From Clockworks2
Jump to navigationJump to search

BUMBLEBEE. Travis Knight, dir. Christina Hodson (script and story). Michael Bay, one of five credited producers. Steve Spielberg, one of four credited executive producers.[1] USA: Paramount Pictures et al. (production and US distribution), 2018. See IMDb for complexities of production and distribution.[2] Characters and premise "based on Hasbro's Transformers action figures."

There are interesting instances of the technique of showing various everyday technologies to help locate the action in space (mostly California, in the Bay area) and time (1987); and cars and other vehicles are used with even more stress than usual in a California movie to provide information about characters and their development: notably, by film's end the Transformer Bumblebee has moved upscale from a VW bug.

Most relevant for the human/machine interface is a dynamic human/machine relationship or evolving set of relationships between the protagonist Charlie and Bumblebee. At various times in the movie, male-gendered Bumblebee (as Charlie insists, a "he," not an "it") is a father-substitute for Charlie as she moves into womanhood; at others, he is a toddler, child, or adolescent to her as a care-giver/mother. These shifts are handled without actual dialog from Bumblebee, since he has been severely injured and only slowly devises a way to speak by using brief clips from songs on his radio.

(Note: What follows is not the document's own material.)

orthorhombic Nb3GeN (Cmcm) by r2SCAN (remark: metallic, and in good metals electrons carry most of the heat) -> Pugh ratio (K/G) 2.24, longitudinal speed of sound 6.55 km/s, sound velocity v_T (shear mode) 3.47 km/s, mean sound velocity v_m 3.88 km/s, Debye temperature 474 K, κ_min 1.3 W m-1 K-1
rhombohedral CuMgF6 (R-3) by r2SCAN -> Pugh ratio (K/G) 1.28, longitudinal speed of sound 4.76 km/s, sound velocity v_T (shear mode) 2.95 km/s, mean sound velocity v_m 3.25 km/s, Debye temperature 431 K, κ_min 1.2 W m-1 K-1
tetragonal Pr2Pt2In (P4/mbm) by r2SCAN (remark: metallic, and in good metals electrons carry most of the heat) -> Pugh ratio (K/G) 2.94, longitudinal speed of sound 3.57 km/s, sound velocity v_T (shear mode) 1.73 km/s, mean sound velocity v_m 1.94 km/s, Debye temperature 200 K, κ_min 0.47 W m-1 K-1
tetragonal ScMnPt2 (P4/mmm) by r2SCAN (remark: metallic, and in good metals electrons carry most of the heat) -> Pugh ratio (K/G) 2.32, longitudinal speed of sound 4.50 km/s, sound velocity v_T (shear mode) 2.35 km/s, mean sound velocity v_m 2.63 km/s, Debye temperature 311 K, κ_min 0.81 W m-1 K-1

Also note that the SF visual motif/trope/meme — or cliché — of hexagons is decorous in a movie titled BUMBLEBEE with a lead character named "Bumblebee," with some visual hints of bumblebees in some of Bumblebee's forms, and who — Bumblebee — is introduced in the movie as a VW bug that is home to a nest of bees. Since Bumblebee is anthropomorphized and humanized to a high degree, the film provides connections among the machine, human, and insect.